Additionally, a significant number of notifications were submitted in areas such as agriculture, telecommunications, the chemical industry, the paper industry, waste management, footwear and clothing retail, the IT sector, business logistics, and others.
The majority of issued approvals, of the total number of issued approvals for mergers in the abbreviated procedure, relate to cases involving the acquisition of control over another market participant or part thereof (74.9%). In joint investments by two or more market participants or the acquisition of joint control over another participant, 50 approvals were issued (23.2%).
The high number of reported concentrations is largely due to the exceptionally low notification thresholds for merger control set by Serbian law, which are significantly lower than those established under relevant EU regulations. Namely, the merger notification thresholds were established back in 2009 and have not been revised to this day. As a result, many transactions unlikely to have any meaningful impact on competition in the Serbian market are still subject to regulatory review. This not only places an unnecessary administrative burden on businesses but also functions, in effect, as a cost or barrier to doing business. In practice, these low thresholds often lead to the examination of mergers that pose little or no threat to market competition.

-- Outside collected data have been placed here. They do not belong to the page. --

Relaxed structures: P4/mmm FePt(101) on Pm-3m LaSn3(110)

5 cells of FePt(101) on 2 of LaSn3(110), with [10-1] along [001]; the film is strained by +3.9% and −0.8% in the plane and −1.7% along its normal. The learned potential PET-MAD placed the film on the substrate, for up to three pairs of terminations. DFT then relaxed up to 6 Å on each side of the interface, with the rest of the substrate held and the rest of the film rigid, and the same atoms of each slab alone.

The interface (30 Fe, 8 La, 30 Pt and 24 Sn atoms), relaxed in r2SCAN+rVV10:
92
Lattice="4.7812 0 0 0 13.5232 0 0 0 38.4" pbc="T T F"
Sn 4.777 3.388 6.835
Sn 4.777 10.15 6.835
La 0 0.005 7.206
La 0 6.767 7.206
Sn 2.391 1.873 8.428
Sn 2.392 4.894 8.425
Sn 2.391 8.635 8.428
Sn 2.392 11.656 8.425
Sn 4.781 -0.001 10.364
La 4.779 3.381 10.373
Sn 4.781 6.761 10.364
La 4.779 10.143 10.373
Sn 2.391 1.69 11.942
Sn 2.391 5.071 11.942
Sn 2.391 8.452 11.942
Sn 2.391 11.833 11.942
La 0 0 13.632
Sn 0 3.381 13.632
La 0 6.762 13.632
Sn 0 10.142 13.632
Sn 2.384 1.718 15.245
Sn 2.381 5.01 15.214
Sn 2.381 8.515 15.211
Sn 2.384 11.807 15.246
La 4.767 3.354 16.946
La 4.768 10.17 16.943
Sn 0.088 0 17.161
Sn 4.663 6.766 18.131
Sn 2.471 1.544 18.571
Sn 2.301 4.906 18.636
Sn 2.305 8.63 18.64
Sn 2.472 11.982 18.568
Pt 1.244 6.755 20.621
Pt 1.079 1.35 20.822
Fe 3.519 2.766 20.81
Pt 1.115 4.028 20.826
Pt 1.109 9.48 20.831
Fe 3.515 10.747 20.808
Pt 1.079 12.156 20.822
Fe 3.487 13.515 20.815
Fe 3.611 5.448 20.89
Fe 3.609 8.057 20.891
Fe 1.874 5.405 22.941
Fe 1.872 8.101 22.944
Pt 4.182 1.34 22.959
Fe 1.797 2.679 23.015
Pt 4.237 4.039 22.994
Pt 4.35 6.753 22.983
Pt 4.232 9.467 22.995
Fe 1.795 10.827 23.017
Pt 4.182 12.166 22.959
Fe 1.779 13.514 22.99
Fe 0.247 2.676 25.128
Fe 0.276 5.392 25.13
Pt 2.663 6.753 25.125
Fe 0.275 8.115 25.13
Fe 0.246 10.829 25.129
Fe 0.235 13.515 25.12
Pt 2.625 1.342 25.155
Pt 2.635 4.049 25.15
Pt 2.634 9.458 25.152
Pt 2.625 12.164 25.155
Pt 1.001 1.344 27.307
Fe 3.392 2.696 27.307
Pt 1.001 4.049 27.307
Fe 3.392 5.401 27.307
Pt 1.001 6.753 27.307
Fe 3.392 8.105 27.307
Pt 1.001 9.458 27.307
Fe 3.392 10.81 27.307
Pt 1.001 12.162 27.307
Fe 3.392 13.515 27.307
Pt 4.105 1.344 29.467
Fe 1.714 2.696 29.467
Pt 4.105 4.049 29.467
Fe 1.714 5.401 29.467
Pt 4.105 6.753 29.467
Fe 1.714 8.105 29.467
Pt 4.105 9.458 29.467
Fe 1.714 10.81 29.467
Pt 4.105 12.162 29.467
Fe 1.714 13.515 29.467
Pt 2.427 1.344 31.628
Fe 0.037 2.696 31.628
Pt 2.427 4.049 31.628
Fe 0.037 5.401 31.628
Pt 2.427 6.753 31.628
Fe 0.037 8.105 31.628
Pt 2.427 9.458 31.628
Fe 0.037 10.81 31.628
Pt 2.427 12.162 31.628
Fe 0.037 13.515 31.628

The strained slab of P4/mmm FePt(101) alone (30 Fe and 30 Pt atoms), relaxed in r2SCAN+rVV10:
60
Lattice="4.7812 0 0 0 13.5232 0 0 0 24" pbc="T T F"
Fe 3.347 0.001 6.605
Pt 1.017 1.353 6.629
Fe 3.347 2.706 6.605
Pt 1.017 4.058 6.629
Fe 3.347 5.41 6.605
Pt 1.017 6.763 6.629
Fe 3.347 8.115 6.605
Pt 1.017 9.467 6.629
Fe 3.347 10.819 6.605
Pt 1.017 12.172 6.629
Pt 4.004 1.353 8.739
Pt 4.004 4.058 8.739
Pt 4.004 6.762 8.739
Pt 4.004 9.467 8.739
Pt 4.004 12.172 8.739
Fe 1.612 0.001 8.777
Fe 1.612 2.706 8.777
Fe 1.612 5.41 8.777
Fe 1.612 8.115 8.777
Fe 1.612 10.819 8.777
Fe 0.048 0.001 10.894
Pt 2.433 1.353 10.931
Fe 0.048 2.706 10.894
Pt 2.433 4.058 10.931
Fe 0.048 5.41 10.894
Pt 2.433 6.762 10.931
Fe 0.048 8.115 10.894
Pt 2.433 9.467 10.931
Fe 0.048 10.819 10.894
Pt 2.433 12.172 10.931
Fe 3.183 0.001 13.08
Pt 0.793 1.353 13.08
Fe 3.183 2.706 13.08
Pt 0.793 4.058 13.08
Fe 3.183 5.41 13.08
Pt 0.793 6.763 13.08
Fe 3.183 8.115 13.08
Pt 0.793 9.467 13.08
Fe 3.183 10.819 13.08
Pt 0.793 12.172 13.08
Fe 1.505 0.001 15.241
Pt 3.896 1.353 15.241
Fe 1.505 2.706 15.241
Pt 3.896 4.058 15.241
Fe 1.505 5.41 15.241
Pt 3.896 6.763 15.241
Fe 1.505 8.115 15.241
Pt 3.896 9.467 15.241
Fe 1.505 10.819 15.241
Pt 3.896 12.172 15.241
Fe 4.609 0.001 17.402
Pt 2.218 1.353 17.402
Fe 4.609 2.706 17.402
Pt 2.218 4.058 17.402
Fe 4.609 5.41 17.402
Pt 2.218 6.763 17.402
Fe 4.609 8.115 17.402
Pt 2.218 9.467 17.402
Fe 4.609 10.819 17.402
Pt 2.218 12.172 17.402

The interface (30 Fe, 8 La, 30 Pt and 24 Sn atoms), relaxed in r2SCAN+rVV10:
92
Lattice="4.7812 0 0 0 13.5232 0 0 0 38.4" pbc="T T F"
Sn 2.366 1.555 6.533
Sn 2.366 8.316 6.533
Sn 4.752 6.716 7.56
Sn 4.752 13.478 7.56
La 4.775 3.381 8.076
La 4.775 10.143 8.076
Sn 2.396 1.441 9.504
Sn 2.396 8.202 9.504
Sn 2.387 5.01 9.757
Sn 2.387 11.772 9.757
Sn 4.773 3.389 11.311
Sn 4.773 10.15 11.311
La 4.78 0.038 11.356
La 4.78 6.799 11.356
Sn 2.391 1.69 12.963
Sn 2.391 5.071 12.963
Sn 2.391 8.452 12.963
Sn 2.391 11.833 12.963
Sn 4.74 0.07 14.71
La 4.776 3.437 14.652
Sn 0.015 6.826 14.74
La 0.001 10.21 14.655
Sn 2.326 5.213 16.194
Sn 2.426 11.961 16.201
Sn 2.408 1.616 16.284
Sn 2.345 8.368 16.271
La 0.102 13.419 18.116
La 4.542 6.684 18.221
Sn 4.438 2.993 18.725
Sn 0.301 9.756 18.742
Sn 2.06 4.631 19.061
Sn 2.635 11.372 19.094
Pt 3.789 1.805 21.061
Pt 3.85 4.541 21.107
Pt 3.81 7.236 21.105
Fe 1.359 8.535 21.146
Pt 3.733 9.902 21.136
Pt 3.765 12.674 21.103
Fe 1.359 3.11 21.235
Fe 1.349 5.952 21.243
Fe 1.333 0.481 21.278
Fe 1.206 11.297 21.323
Fe 4.543 0.466 23.282
Pt 2.197 1.817 23.334
Fe 4.527 3.164 23.285
Pt 2.149 4.526 23.308
Fe 4.487 5.878 23.32
Pt 2.106 7.243 23.321
Fe 4.475 8.589 23.328
Pt 2.108 9.931 23.331
Fe 4.482 11.285 23.313
Pt 2.158 12.635 23.362
Fe 2.929 0.469 25.488
Pt 0.533 1.824 25.482
Fe 2.943 3.183 25.469
Pt 0.537 4.527 25.484
Fe 2.927 5.889 25.46
Pt 0.509 7.233 25.492
Fe 2.912 8.585 25.481
Pt 0.508 9.937 25.498
Fe 2.902 11.276 25.494
Pt 0.505 12.643 25.495
Fe 1.268 0.471 27.652
Pt 3.659 1.824 27.652
Fe 1.268 3.176 27.652
Pt 3.659 4.528 27.652
Fe 1.268 5.88 27.652
Pt 3.659 7.233 27.652
Fe 1.268 8.585 27.652
Pt 3.659 9.937 27.652
Fe 1.268 11.29 27.652
Pt 3.659 12.642 27.652
Fe 4.371 0.471 29.813
Pt 1.981 1.824 29.813
Fe 4.371 3.176 29.813
Pt 1.981 4.528 29.813
Fe 4.371 5.88 29.813
Pt 1.981 7.233 29.813
Fe 4.371 8.585 29.813
Pt 1.981 9.937 29.813
Fe 4.371 11.29 29.813
Pt 1.981 12.642 29.813
Fe 2.694 0.471 31.973
Pt 0.303 1.824 31.973
Fe 2.694 3.176 31.973
Pt 0.303 4.528 31.973
Fe 2.694 5.88 31.973
Pt 0.303 7.233 31.973
Fe 2.694 8.585 31.973
Pt 0.303 9.937 31.973
Fe 2.694 11.29 31.973
Pt 0.303 12.642 31.973

The interface (30 Fe, 8 La, 30 Pt and 24 Sn atoms), relaxed in r2SCAN+rVV10:
92
Lattice="4.7812 0 0 0 13.5232 0 0 0 38.4" pbc="T T F"
Sn 2.382 1.438 6.817
Sn 2.389 5.315 6.84
Sn 2.382 8.199 6.817
Sn 2.389 12.077 6.84
Sn 4.778 6.759 8.226
Sn 4.778 13.52 8.226
La 4.779 3.378 8.363
La 4.779 10.14 8.363
Sn 2.395 1.723 10.037
Sn 2.391 5.033 10.043
Sn 2.395 8.485 10.037
Sn 2.391 11.795 10.043
La 0 0 11.67
Sn 0 3.381 11.67
La 0 6.762 11.67
Sn 0 10.142 11.67
Sn 2.391 1.69 13.361
Sn 2.391 5.071 13.361
Sn 2.391 8.452 13.361
Sn 2.391 11.833 13.361
Sn 0.015 0.003 15.022
La 4.762 3.381 15.04
Sn 0.015 6.759 15.022
La 4.768 10.142 15.021
Sn 2.362 1.777 16.769
Sn 2.361 4.986 16.768
Sn 2.37 8.535 16.838
Sn 2.37 11.751 16.836
La 4.747 0.044 18.302
La 4.746 6.717 18.303
Sn 0.006 10.142 18.354
Sn 4.741 3.38 18.513
Pt 4.712 2.008 20.82
Pt 4.712 4.75 20.821
Fe 2.27 3.379 20.938
Fe 2.33 8.813 20.91
Pt 4.762 10.141 20.935
Fe 2.33 11.469 20.911
Fe 2.282 0.699 21.026
Fe 2.281 6.059 21.026
Pt 0.009 7.468 20.971
Pt 0.008 12.813 20.97
Fe 0.718 3.379 23.025
Fe 0.691 0.706 23.058
Pt 3.126 2.031 23.085
Pt 3.126 4.727 23.084
Fe 0.691 6.052 23.058
Pt 3.049 7.441 23.088
Fe 0.649 8.809 23.145
Pt 3.046 10.141 23.067
Fe 0.649 11.472 23.145
Pt 3.049 12.841 23.088
Fe 3.87 0.67 25.233
Pt 1.472 2.03 25.247
Fe 3.878 3.379 25.243
Pt 1.473 4.728 25.247
Fe 3.87 6.088 25.233
Fe 3.865 8.79 25.236
Fe 3.865 11.492 25.236
Pt 1.456 7.43 25.261
Pt 1.481 10.141 25.277
Pt 1.456 12.851 25.261
Fe 2.215 0.674 27.418
Pt 4.606 2.027 27.418
Fe 2.215 3.379 27.418
Pt 4.606 4.731 27.418
Fe 2.215 6.084 27.418
Pt 4.606 7.436 27.418
Fe 2.215 8.788 27.418
Pt 4.606 10.141 27.418
Fe 2.215 11.493 27.418
Pt 4.606 12.845 27.418
Fe 0.538 0.674 29.578
Pt 2.928 2.027 29.578
Fe 0.538 3.379 29.578
Pt 2.928 4.731 29.578
Fe 0.538 6.084 29.578
Pt 2.928 7.436 29.578
Fe 0.538 8.788 29.578
Pt 2.928 10.141 29.578
Fe 0.538 11.493 29.578
Pt 2.928 12.845 29.578
Fe 3.641 0.674 31.739
Pt 1.25 2.027 31.739
Fe 3.641 3.379 31.739
Pt 1.25 4.731 31.739
Fe 3.641 6.084 31.739
Pt 1.25 7.436 31.739
Fe 3.641 8.788 31.739
Pt 1.25 10.141 31.739
Fe 3.641 11.493 31.739
Pt 1.25 12.845 31.739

The Commission has consistently shown diligence in monitoring the development of key economic sectors. In 2025, it released the “Sectoral Analysis of the State and Conditions of Competition in the Market of Private Healthcare Services in Certain Types of Healthcare Institutions for the Period 2019–2023.” This analysis provides a comprehensive overview of the private healthcare services sector and is a valuable source of official information to guide the Commission’s future decisions. It will be used not only in merger control cases but also in potential competition infringement proceedings within the sector.
The Commission’s current practices suggest that it will continue to closely monitor significant sectors and gather data relevant to competition-related cases.

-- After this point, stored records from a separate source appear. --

Relaxed structures: NbWSSe3

One point defect at a time was put into NbWSSe3: Se vacancy (site 1 of 3); W-on-Se antisite (site 2 of 3); Nb-on-W antisite. The perfect cell has 24 atoms. Its lattice was held, and the atoms relaxed.

A neutral Se vacancy (site 1 of 3) in NbWSSe3 (P3m1), 24-atom cell, relaxed in rev-vdW-DF2 (VASP):
{"group": "P3m1", "cell": {"a": 6.689, "c": 12.737}, "sites": [["Nb", "1c", "2/3", "1/3", 0.2602], ["Nb", "3d", 0.1814, 0.3629, 0.2614], ["S", "1a", 0, 0, 0.3502], ["S", "3d", 0.0004, 0.5002, 0.3854], ["Se", "1c", "2/3", "1/3", 0.6163], ["Se", "1c", "2/3", "1/3", 0.8782], ["Se", "3d", 0.1664, 0.3329, 0.6161], ["Se", "3d", 0.1666, 0.3332, 0.8784], ["Se", "3d", 0.5012, 0.0025, 0.1211], ["W", "1a", 0, 0, 0.7473], ["W", "3d", 0, 0.5, 0.7472]]}

A neutral W-on-Se antisite (site 2 of 3) in NbWSSe3 (P3m1), 24-atom cell, relaxed in rev-vdW-DF2 (VASP):
{"group": "P3m1", "cell": {"a": 6.689, "c": 12.737}, "sites": [["Nb", "1a", 0, 0, 0.2792], ["Nb", "3d", 0.5, 0.0001, 0.2813], ["S", "1b", "1/3", "2/3", 0.3983], ["S", "3d", 0.3224, 0.1612, 0.4057], ["Se", "1a", 0, 0, 0.863], ["Se", "1b", "1/3", "2/3", 0.144], ["Se", "3d", 0.0086, 0.5043, 0.602], ["Se", "3d", 0.3346, 0.1673, 0.1437], ["Se", "3d", 0.504, 0.0079, 0.8585], ["W", "1a", 0, 0, 0.5331], ["W", "1b", "1/3", "2/3", 0.7345], ["W", "3d", 0.312, 0.156, 0.7247]]}

A neutral Nb-on-W antisite in NbWSSe3 (P3m1), 24-atom cell, relaxed in rev-vdW-DF2 (VASP):
{"group": "P3m1", "cell": {"a": 6.689, "c": 12.737}, "sites": [["Nb", "1a", 0, 0, 0.747], ["Nb", "1c", "2/3", "1/3", 0.2585], ["Nb", "3d", 0.1666, 0.3332, 0.2586], ["S", "1a", 0, 0, 0.3788], ["S", "3d", 0.5, 0.0001, 0.379], ["Se", "1a", 0, 0, 0.1216], ["Se", "1c", "2/3", "1/3", 0.6168], ["Se", "1c", "2/3", "1/3", 0.877], ["Se", "3d", 0.1686, 0.3371, 0.8797], ["Se", "3d", 0.1687, 0.3374, 0.6142], ["Se", "3d", 0.5, 0, 0.1216], ["W", "3d", 0.0031, 0.5015, 0.747]]}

Aligning Serbian Concentration Control with EU Competition Policy
The Serbian merger control system largely reflects the core principles of EU competition regulations. The legal framework of the Republic of Serbia is generally aligned with EU standards, providing a solid basis for protecting competition. However, certain gaps remain, limiting the efficiency and effectiveness of merger control procedures.
One of the most significant administrative burdens is still the exceptionally low notification thresholds for concentration. Addressing these shortcomings could improve procedural efficiency and economic effectiveness by reducing the number of notifications for transactions that are unlikely to impact the local market.

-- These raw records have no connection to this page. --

Relaxed point defects in Ba3V4O13 (C2/c)

Each is one defect in a periodic cell, named by the atoms that it adds and removes. Nearby atoms may have rearranged, and its site needn't be the most stable one. Unless it was free, the lattice is the bulk crystal's, which may come from another functional.

Mo in place of one V atom (Ba18MoO78V23, charge +1), loosely relaxed in r2SCAN:
120
Lattice="3.9701 0 -9.4421 -11.9928 0 -9.7776 7.9815 13.3176 0.1678" pbc="T T T"
V -2.304 8.698 -17.828
O -6.424 1.229 -17.534
O -1.033 8.173 -16.676
Ba -4.457 2.969 -16.096
O -3.638 5.662 -15.981
V 0.283 8.644 -15.557
O 0.541 12.469 -15.271
O -7.153 2.8 -15.067
O 0.814 7.221 -14.885
O -2.143 3.041 -14.755
O -2.114 11.925 -14.82
V -3.473 6.153 -14.366
O -3.854 7.931 -14.367
V -0.549 2.733 -14.291
O -0.211 9.805 -14.322
V -0.535 11.586 -14.308
O 4.184 12.382 -14.186
O -1.885 5.868 -13.889
O -4.867 1.616 -13.766
O -4.536 5.258 -13.395
O 3.407 9.755 -13.195
V -4.324 0.186 -13.104
V -4.331 9.075 -13.121
Ba -7.468 1.513 -12.693
O -0.371 3.236 -12.682
O -0.397 12.088 -12.697
Ba 0.465 5.962 -12.457
O -5.602 8.453 -12.257
O 2.411 4.006 -12.054
Ba -3.053 12.317 -12.087
O 2.385 12.849 -12.1
O -3.014 9.512 -11.992
O -3.043 0.666 -11.949
Ba -3.013 3.543 -11.947
O -8.431 4.019 -11.895
Ba 4.968 8.041 -11.818
O -0.431 8.434 -11.685
Ba -6.445 5.97 -11.492
O 7.492 12.845 -11.504
Ba 1.378 1.52 -11.339
Ba 1.489 10.378 -11.285
O -5.671 3.212 -11.247
O 2.352 7.639 -11.079
V -1.746 0.184 -10.812
O -9.533 0.841 -10.796
V -1.708 9.067 -10.841
O -1.459 5.275 -10.572
O 6.513 9.74 -10.398
O -1.204 1.618 -10.159
O -1.199 10.505 -10.172
O -4.116 5.826 -10.064
O 3.722 1.526 -9.87
O 3.844 10.252 -9.883
Mo -10.586 1.759 -9.742
O -5.832 0.931 -9.623
V -5.496 2.717 -9.633
V -2.527 6.141 -9.587
O -2.201 7.928 -9.596
O -5.686 9.867 -9.57
V 2.543 7.141 -9.47
O 5.786 3.553 -9.43
O 2.196 5.354 -9.448
V 5.429 10.579 -9.405
O 5.736 12.368 -9.394
V 10.522 11.663 -9.292
O -3.907 3.031 -9.159
O -3.854 12.084 -9.193
O -6.817 7.297 -9.1
O 4.14 7.44 -9.015
O 1.103 2.795 -8.901
O 1.116 11.688 -8.872
O -6.568 3.575 -8.642
O 1.479 8.006 -8.476
O 9.422 12.489 -8.307
V 1.673 4.205 -8.223
V 1.631 13.124 -8.204
O -2.352 5.643 -7.977
O 5.611 10.078 -7.795
Ba -1.531 2.917 -7.745
Ba -1.512 11.715 -7.718
O -7.646 0.465 -7.567
Ba 6.48 7.381 -7.566
O 0.433 4.856 -7.337
Ba -4.984 5.314 -7.259
O 8.415 9.344 -7.207
O 3.011 3.69 -7.131
Ba 2.974 9.759 -7.074
O -2.468 0.44 -6.978
Ba 2.889 0.841 -6.967
O -2.427 9.281 -6.987
O 2.919 12.67 -7.039
O 5.565 4.859 -6.84
Ba -0.484 7.338 -6.604
Ba 7.444 11.785 -6.451
O 0.339 10.087 -6.355
O 0.291 1.202 -6.29
V 4.295 4.214 -5.989
V 4.26 13.12 -5.935
O -3.454 3.588 -5.845
O 4.512 8.014 -5.695
O 4.804 11.689 -5.277
O 1.851 7.47 -5.166
O -4.174 0.951 -4.839
O 3.76 5.355 -4.767
V 0.494 1.732 -4.692
O 0.193 3.518 -4.718
V 3.443 7.146 -4.71
V 0.521 10.591 -4.745
O 2.096 1.411 -4.254
O 2.102 10.257 -4.259
O -0.872 6.072 -4.172
O 7.169 10.533 -3.992
O -0.548 0.891 -3.661
V -0.32 4.665 -3.488
O 3.633 7.623 -3.096
Ba 4.461 10.394 -2.859
O 1.005 5.17 -2.362
O 6.33 12.115 -1.466
V 2.328 4.721 -1.277
O 2.897 6.115 -0.599

Mo in place of one V atom (Ba18MoO78V23, charge -1), loosely relaxed in r2SCAN:
120
Lattice="3.9701 0 -9.4421 -11.9928 0 -9.7776 7.9815 13.3176 0.1678" pbc="T T T"
V -2.307 8.686 -17.824
O -6.415 1.252 -17.514
O -1.026 8.172 -16.677
Ba -4.462 2.955 -16.098
O -3.632 5.654 -15.983
V 0.294 8.647 -15.563
O 0.527 12.466 -15.296
O -7.149 2.797 -15.067
O 0.818 7.216 -14.888
O -2.133 11.918 -14.809
O -2.146 3.016 -14.744
V -3.466 6.145 -14.366
V -0.545 2.736 -14.284
O -3.849 7.91 -14.35
O -0.219 9.817 -14.334
V -0.545 11.59 -14.316
O 4.18 12.38 -14.152
O -1.87 5.86 -13.897
O -4.852 1.643 -13.743
O -4.524 5.243 -13.39
O 3.433 9.752 -13.169
V -4.334 0.201 -13.075
V -4.335 9.077 -13.113
Ba -7.484 1.536 -12.681
O -0.376 3.248 -12.676
O -0.393 12.091 -12.704
Ba 0.487 5.965 -12.459
O -5.605 8.448 -12.242
O 2.4 4.001 -12.052
Ba -3.047 12.313 -12.074
O 2.365 12.863 -12.077
O -3.006 9.518 -11.993
O -3.043 0.662 -11.922
Ba -3.008 3.535 -11.936
O -8.374 3.997 -11.911
Ba 4.975 7.982 -11.819
O -0.412 8.438 -11.694
Ba -6.451 5.965 -11.495
O 7.514 12.851 -11.512
Ba 1.405 1.537 -11.345
Ba 1.491 10.392 -11.279
O -5.643 3.206 -11.226
O 2.347 7.661 -11.078
V -1.72 0.191 -10.807
O -9.525 0.823 -10.808
V -1.692 9.078 -10.849
O -1.448 5.279 -10.578
O 6.491 9.733 -10.42
O -1.19 1.632 -10.152
O -1.195 10.526 -10.177
O -4.108 5.821 -10.07
O 3.709 1.479 -9.852
O 3.828 10.292 -9.86
Mo -10.584 1.75 -9.744
O -5.807 0.934 -9.587
V -5.468 2.711 -9.613
V -2.518 6.142 -9.59
O -2.194 7.92 -9.61
O -5.688 9.868 -9.565
O 5.743 3.531 -9.494
V 2.532 7.162 -9.468
O 2.177 5.386 -9.439
V 5.429 10.58 -9.406
O 5.775 12.355 -9.388
V 10.53 11.653 -9.289
O -3.838 12.056 -9.195
O -3.876 3.027 -9.14
O -6.799 7.27 -9.094
O 4.133 7.456 -9.015
O 1.106 2.799 -8.89
O 1.135 11.669 -8.849
O -6.541 3.568 -8.617
O 1.473 8.036 -8.471
O 9.435 12.481 -8.295
V 1.668 4.219 -8.214
V 1.634 13.115 -8.177
O -2.348 5.647 -7.976
O 5.618 10.067 -7.8
Ba -1.515 2.919 -7.722
Ba -1.508 11.724 -7.72
Ba 6.489 7.363 -7.597
O -7.652 0.464 -7.549
O 0.427 4.876 -7.325
Ba -4.977 5.332 -7.262
O 8.406 9.338 -7.206
O 3.008 3.709 -7.123
Ba 2.977 9.782 -7.073
O -2.453 0.445 -6.979
Ba 2.898 0.865 -6.981
O -2.412 9.296 -6.989
O 2.921 12.674 -7.007
O 5.583 4.856 -6.856
Ba -0.486 7.343 -6.589
Ba 7.449 11.781 -6.45
O 0.299 1.19 -6.306
O 0.34 10.097 -6.339
V 4.311 4.216 -5.994
V 4.281 13.119 -5.923
O -3.461 3.601 -5.847
O 4.524 8.026 -5.721
O 4.815 11.677 -5.271
O 1.864 7.484 -5.187
O -4.141 0.968 -4.826
O 3.789 5.383 -4.777
V 0.503 1.726 -4.705
O 0.177 3.489 -4.727
V 3.458 7.161 -4.728
V 0.534 10.6 -4.729
O 2.115 1.423 -4.276
O 2.126 10.278 -4.269
O -0.858 6.102 -4.166
O 7.168 10.537 -3.994
O -0.529 0.876 -3.661
V -0.32 4.67 -3.49
O 3.647 7.649 -3.115
Ba 4.47 10.397 -2.852
O 1.017 5.161 -2.401
O 6.337 12.104 -1.466
V 2.371 4.727 -1.302
O 2.879 6.158 -0.609

Mo in place of one V atom (Ba18MoO78V23, atomic moments summing to 0.9 μB), loosely relaxed in r2SCAN:
120
Lattice="3.9701 0 -9.4421 -11.9928 0 -9.7776 7.9815 13.3176 0.1678" pbc="T T T"
V -2.3 8.693 -17.82
O -6.416 1.229 -17.512
O -1.035 8.172 -16.659
Ba -4.484 2.96 -16.128
O -3.641 5.656 -15.983
V 0.289 8.646 -15.552
O 0.538 12.456 -15.28
O -7.156 2.812 -15.065
O 0.821 7.221 -14.886
O -2.162 3.025 -14.756
O -2.121 11.903 -14.821
V -3.475 6.148 -14.368
O -3.856 7.924 -14.363
V -0.566 2.729 -14.294
O -0.206 9.801 -14.314
V -0.54 11.58 -14.31
O 4.17 12.386 -14.164
O -1.882 5.866 -13.897
O -4.873 1.627 -13.761
O -4.534 5.255 -13.392
O 3.426 9.748 -13.181
V -4.34 0.199 -13.089
V -4.335 9.073 -13.12
Ba -7.517 1.556 -12.671
O -0.393 3.232 -12.686
O -0.398 12.079 -12.699
Ba 0.502 5.942 -12.459
O -5.604 8.452 -12.252
O 2.391 3.992 -12.052
Ba -3.052 12.342 -12.083
O 2.368 12.866 -12.085
O -3.013 9.512 -11.995
O -3.046 0.671 -11.943
Ba -3.013 3.548 -11.943
O -8.376 3.978 -11.92
Ba 4.973 7.954 -11.809
O -0.43 8.431 -11.687
Ba -6.495 5.944 -11.488
O 7.503 12.862 -11.514
Ba 1.42 1.551 -11.347
Ba 1.493 10.379 -11.291
O -5.633 3.2 -11.23
O 2.33 7.665 -11.068
V -1.734 0.196 -10.818
O -9.548 0.82 -10.813
V -1.707 9.066 -10.844
O -1.456 5.278 -10.573
O 6.497 9.738 -10.411
O -1.198 1.626 -10.157
O -1.199 10.505 -10.175
O -4.115 5.82 -10.066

Although the Stabilization and Association Agreement (SAA) does not explicitly extend to merger control, Serbia’s broader commitment to harmonising its legal framework with EU competition rules also opens the door for the indirect application of EU principles in this area. This is particularly relevant in light of the European Commission’s ongoing review of its merger guidelines, which aims to update the framework for assessing the competitive effects of mergers to better account for innovation, efficiency, resilience, sustainability, and evolving strategic imperatives. Given Serbia’s tendency to interpret aligned legislation in line with EU standards, especially in areas marked by legal uncertainty, the outcomes of this review are likely to influence the future practice of the Serbian Commission, reinforcing consistency and modernising domestic merger control in line with emerging European priorities.
Further, the revision of the EU Market Definition Notice in 2024 is particularly important for the development of further Serbian competition case law. This updated notice offers valuable guidance on best practices for defining relevant product and geographic markets under EU competition rules. While the Serbian Commission is not officially obligated to adhere to EU regulations, it is expected that the revised notice will be taken into account when assessing future cases. This could lead to the establishment of a more modern and nuanced framework for domestic competition law, influenced by evolving EU standards.
Finally, considering that one of the Serbian Commission’s competencies is to issue guidelines for implementing the Law on the Protection of Competition, it would be beneficial to adopt specific guidance addressing key aspects of concentrations, particularly those informed by the revised Market Definition Notice and updated EU merger guidelines. This guidance could improve the implementation of harmonised regulations and promote the adoption of solutions that align with EU best practices. In the long run, this will likely boost economic activity among domestic businesses and attract more foreign investment.